Retype, word for word, every line of the records below starting at the one that contains "r2SCAN) 0.98 eV \\" and ending at the one that contains "r2SCAN) 0.24 eV \\"; include both of those lines and nothing more.

*Material provided:*

=== Section Start ===

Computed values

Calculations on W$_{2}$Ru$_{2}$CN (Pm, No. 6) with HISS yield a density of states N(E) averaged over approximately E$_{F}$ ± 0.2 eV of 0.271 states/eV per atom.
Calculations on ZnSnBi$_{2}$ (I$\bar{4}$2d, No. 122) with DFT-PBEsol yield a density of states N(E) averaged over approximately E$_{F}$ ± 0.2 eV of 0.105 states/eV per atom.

=== Section End ===
=== Section Start ===

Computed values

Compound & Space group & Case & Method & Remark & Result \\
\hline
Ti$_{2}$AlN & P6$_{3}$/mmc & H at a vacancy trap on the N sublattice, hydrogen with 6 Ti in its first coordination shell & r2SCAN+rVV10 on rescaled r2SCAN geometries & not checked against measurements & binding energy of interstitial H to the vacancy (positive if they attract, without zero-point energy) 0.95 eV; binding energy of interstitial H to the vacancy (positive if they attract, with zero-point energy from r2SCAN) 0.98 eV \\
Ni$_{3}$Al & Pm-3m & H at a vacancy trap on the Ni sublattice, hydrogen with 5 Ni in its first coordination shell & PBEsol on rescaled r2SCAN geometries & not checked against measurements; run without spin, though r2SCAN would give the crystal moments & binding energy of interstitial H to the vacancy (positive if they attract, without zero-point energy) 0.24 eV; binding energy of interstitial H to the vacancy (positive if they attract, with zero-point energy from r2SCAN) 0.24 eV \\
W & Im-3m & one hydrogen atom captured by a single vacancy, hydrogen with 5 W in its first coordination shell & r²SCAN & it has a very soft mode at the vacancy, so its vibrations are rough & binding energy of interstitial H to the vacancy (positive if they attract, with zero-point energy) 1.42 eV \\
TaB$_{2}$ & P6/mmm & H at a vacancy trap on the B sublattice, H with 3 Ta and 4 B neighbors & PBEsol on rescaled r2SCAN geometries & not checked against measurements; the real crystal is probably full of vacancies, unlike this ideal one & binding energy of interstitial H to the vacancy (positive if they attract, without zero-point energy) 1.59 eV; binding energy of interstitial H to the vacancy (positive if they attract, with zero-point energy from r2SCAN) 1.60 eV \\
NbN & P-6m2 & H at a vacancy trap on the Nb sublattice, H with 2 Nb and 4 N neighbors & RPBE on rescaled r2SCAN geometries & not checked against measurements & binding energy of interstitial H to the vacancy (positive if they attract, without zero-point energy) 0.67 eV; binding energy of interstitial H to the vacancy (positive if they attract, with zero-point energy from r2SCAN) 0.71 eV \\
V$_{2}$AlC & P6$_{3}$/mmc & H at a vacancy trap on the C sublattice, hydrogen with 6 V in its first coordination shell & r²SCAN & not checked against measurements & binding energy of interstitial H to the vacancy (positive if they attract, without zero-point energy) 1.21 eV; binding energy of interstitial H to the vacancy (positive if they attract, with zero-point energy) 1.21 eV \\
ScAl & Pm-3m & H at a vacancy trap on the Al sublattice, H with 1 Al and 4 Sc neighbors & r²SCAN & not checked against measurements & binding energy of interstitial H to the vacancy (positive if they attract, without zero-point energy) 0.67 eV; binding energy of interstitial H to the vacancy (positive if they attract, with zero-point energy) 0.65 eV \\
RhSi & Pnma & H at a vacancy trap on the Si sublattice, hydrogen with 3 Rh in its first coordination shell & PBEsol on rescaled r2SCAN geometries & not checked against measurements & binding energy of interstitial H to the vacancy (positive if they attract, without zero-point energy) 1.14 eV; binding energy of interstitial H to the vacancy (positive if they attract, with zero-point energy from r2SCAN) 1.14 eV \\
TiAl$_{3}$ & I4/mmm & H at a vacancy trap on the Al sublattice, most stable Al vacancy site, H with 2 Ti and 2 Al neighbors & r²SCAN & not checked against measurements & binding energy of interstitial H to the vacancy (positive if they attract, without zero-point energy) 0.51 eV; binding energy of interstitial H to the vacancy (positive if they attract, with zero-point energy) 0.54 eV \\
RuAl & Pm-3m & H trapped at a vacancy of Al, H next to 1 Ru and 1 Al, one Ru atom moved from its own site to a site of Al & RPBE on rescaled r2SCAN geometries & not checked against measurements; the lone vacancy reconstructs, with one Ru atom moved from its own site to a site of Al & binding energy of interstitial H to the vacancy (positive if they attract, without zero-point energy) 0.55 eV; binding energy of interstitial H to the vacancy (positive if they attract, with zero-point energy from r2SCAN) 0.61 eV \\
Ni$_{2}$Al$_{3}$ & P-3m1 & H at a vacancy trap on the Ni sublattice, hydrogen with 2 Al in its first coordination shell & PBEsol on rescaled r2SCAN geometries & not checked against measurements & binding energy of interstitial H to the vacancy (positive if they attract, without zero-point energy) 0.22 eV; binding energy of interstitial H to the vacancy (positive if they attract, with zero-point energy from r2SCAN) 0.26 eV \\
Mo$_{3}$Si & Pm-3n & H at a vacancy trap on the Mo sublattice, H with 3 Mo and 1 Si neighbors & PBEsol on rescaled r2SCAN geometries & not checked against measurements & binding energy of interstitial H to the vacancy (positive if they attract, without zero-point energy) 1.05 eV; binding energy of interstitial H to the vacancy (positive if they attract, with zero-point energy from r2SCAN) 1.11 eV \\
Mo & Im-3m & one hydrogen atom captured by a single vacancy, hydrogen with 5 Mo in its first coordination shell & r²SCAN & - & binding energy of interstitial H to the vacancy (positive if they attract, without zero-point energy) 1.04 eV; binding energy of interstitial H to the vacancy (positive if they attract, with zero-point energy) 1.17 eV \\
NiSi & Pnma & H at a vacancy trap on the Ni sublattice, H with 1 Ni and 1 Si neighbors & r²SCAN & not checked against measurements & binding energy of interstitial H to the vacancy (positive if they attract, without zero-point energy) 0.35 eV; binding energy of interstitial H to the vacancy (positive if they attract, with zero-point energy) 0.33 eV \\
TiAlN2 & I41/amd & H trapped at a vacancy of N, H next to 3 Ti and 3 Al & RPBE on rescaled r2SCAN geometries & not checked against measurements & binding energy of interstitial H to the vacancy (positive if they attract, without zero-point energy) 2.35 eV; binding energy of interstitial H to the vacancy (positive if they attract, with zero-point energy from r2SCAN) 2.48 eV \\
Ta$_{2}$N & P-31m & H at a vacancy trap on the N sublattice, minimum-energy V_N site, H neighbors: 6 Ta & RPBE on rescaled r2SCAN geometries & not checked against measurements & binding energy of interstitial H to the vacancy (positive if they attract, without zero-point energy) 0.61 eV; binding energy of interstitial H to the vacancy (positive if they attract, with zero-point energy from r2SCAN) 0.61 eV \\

=== Section End ===

*Reply:*
Ti$_{2}$AlN & P6$_{3}$/mmc & H at a vacancy trap on the N sublattice, hydrogen with 6 Ti in its first coordination shell & r2SCAN+rVV10 on rescaled r2SCAN geometries & not checked against measurements & binding energy of interstitial H to the vacancy (positive if they attract, without zero-point energy) 0.95 eV; binding energy of interstitial H to the vacancy (positive if they attract, with zero-point energy from r2SCAN) 0.98 eV \\
Ni$_{3}$Al & Pm-3m & H at a vacancy trap on the Ni sublattice, hydrogen with 5 Ni in its first coordination shell & PBEsol on rescaled r2SCAN geometries & not checked against measurements; run without spin, though r2SCAN would give the crystal moments & binding energy of interstitial H to the vacancy (positive if they attract, without zero-point energy) 0.24 eV; binding energy of interstitial H to the vacancy (positive if they attract, with zero-point energy from r2SCAN) 0.24 eV \\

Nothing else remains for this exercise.